Re: select refuses connection with datagrams

Meelis Roos (mroos@tartu.cyber.ee)
Sat, 3 Oct 1998 15:33:58 +0300


MH> I have noticed a problem with Linux that has existed for the last couple
MH> of years. It involves basic networking functionality. I have tried for a
MH> long time to figure out what is wrong but I just can not figure out the
MH> problem. Basically, if you send a datagram with the function sendto you
MH> periodically get the error "Connection refused".

Yes. You probably get it every second try.

That's the correct behavior, linux respects the returning ICMP packets as
some rfc describes. Long time ago linux was broken and didn't respect them
and gave you no chance to see that the packet didn't get through.
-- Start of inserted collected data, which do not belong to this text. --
Computed values

When HfTi₃H₈ (space group I4/mmm, tetragonal) is calculated with PBEsol, the D_calc is 6.205 g/cc, the average nearest-neighbor distance is 1.916 Å, the unit-cell edge length a is 4.587 Å, the length of lattice vector c is 8.398 Å, the average bond length from Ti to its 8 closest atoms is 1.911 Å and the average bond length from Hf to its 8 closest atoms is 1.997 Å.

We ran PBEsol on GaAl₂PN₄ (space group I4̄2m, tetragonal) and found that its D_calc is 3.974 g/cc, its average nearest-neighbor distance is 1.812 Å, its unit-cell edge length a is 4.761 Å, its length of lattice vector c is 7.767 Å and its mean distance d_avg of the 4 nearest atoms from the P site is 1.655 Å.

Experimentally, Be (P63/mmc) has a density of 1850 kg/m³ (at STP) and a = 2.27, c = 3.59 Å (hexagonal). When Be (space group P6₃/mmc, hexagonal) is calculated with PBEsol, the D_calc is 1.908 g/cc, the average nearest-neighbor distance is 2.202 Å, the unit-cell edge length a is 2.259 Å, the length of lattice vector c is 3.548 Å and the mean distance d_avg of the 12 nearest atoms from the Be site is 2.231 Å.

We ran r2SCAN on LaNbS₄ (space group C2/c, monoclinic) and found that its D_calc is 4.227 g/cc, its average nearest-neighbor distance is 2.457 Å, its unit-cell edge length a is 8.174 Å, its b is 13.84 Å, its length of lattice vector c is 6.213 Å and its β angle of the conventional unit cell is 126.4 °.

When NbPt (space group P6₃/mmc, hexagonal) is calculated with r2SCAN, the D_calc is 12.60 g/cc, the average nearest-neighbor distance is 2.684 Å, the unit-cell edge length a is 4.046 Å, the length of lattice vector c is 5.352 Å and the mean distance d_avg of the 8 nearest atoms from the Pt site is 2.688 Å.

When Ti₂Li (space group P6₃/mmc, hexagonal) is calculated with PBEsol, the D_calc is 3.602 g/cc, the average nearest-neighbor distance is 2.634 Å, the unit-cell edge length a is 4.405 Å, the length of lattice vector c is 5.633 Å and the mean distance d_avg of the 11 nearest atoms from the Li site is 2.792 Å.

In experiments on IrAl (Pm-3m), the density is 13.709 g/cm³ (X-ray) and a = 2.988 Å (polycrystal, X-ray diffraction). When B2 IrAl (space group Pm3̄m, cubic) is calculated with PBEsol, the D_calc is 13.61 g/cc, the average nearest-neighbor distance is 2.590 Å, the unit-cell edge length a is 2.991 Å and the mean distance d_avg of the 8 nearest atoms from the Ir site is 2.590 Å.

We ran PBEsol on AlB3N4 (space group Cm) and found that its D_calc is 3.419 g/cc, its average nearest-neighbor distance is 1.597 Å, its unit-cell edge length a is 9.970 Å, its b is 2.680 Å, its length of lattice vector c is 4.713 Å and its β angle of the conventional unit cell is 117.1 °.

When Si₃C (space group P4̄m2, tetragonal) is calculated with PBEsol, the D_calc is 2.744 g/cc, the average nearest-neighbor distance is 2.051 Å, the average bond length from Si to its 4 closest atoms is 2.175 Å and the average bond length from C to its 4 closest atoms is 1.976 Å.

Experimentally, YSi2 (P6/mmm) has a density of 4.265 g/cm³ (hexagonal, X-ray) and a = 3.83, c = 4.14 Å (diffraction). We ran PBEsol on YSi₂ (space group P6/mmm, hexagonal) and found that its D_calc is 4.315 g/cc, its average nearest-neighbor distance is 2.584 Å, its unit-cell edge length a is 4.072 Å, its length of lattice vector c is 3.887 Å and its mean distance d_avg of the 3 nearest atoms from the Si site is 2.351 Å.

We ran PBEsol on CdInGaTe₄ (space group I4̄, tetragonal) and found that its D_calc is 5.867 g/cc, its average nearest-neighbor distance is 2.688 Å, its unit-cell edge length a is 6.124 Å, its length of lattice vector c is 12.18 Å, its average bond length from In to its 4 closest atoms is 2.816 Å and its average bond length from Ga to its 4 closest atoms is 2.636 Å.

We ran PBEsol on Al₂AsP (space group P4̄m2, tetragonal) (4 + 4 superlattice) and found that its D_calc is 3.057 g/cc, its average nearest-neighbor distance is 2.412 Å, its unit-cell edge length a is 3.947 Å, its length of lattice vector c is 22.30 Å, its average bond length from P to its 4 closest atoms is 2.386 Å and its average bond length from As to its 4 closest atoms is 2.446 Å.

As you
note, it's working for several years.

What's happnening: you create a udp socket and send a datagram to some
destination. If the destination host is up and there's a socket bound to
the destination port, the message gets through. Otherwise when the host is
up but no socket is bound to the port an ICMP message is generated by the
destination host and sent to you. It basically says "nobody home there".
Linux catches it and sets your socket state.

Now when you send the next packet, the status is read and you get an error
associated with your previous packet. This is normal.

It's a feature, not a bug. It makes possible to see the errors that are
otherwise lost. Usually there's no need to send further packets when nobody
is listening (yes, you might retry later or next day).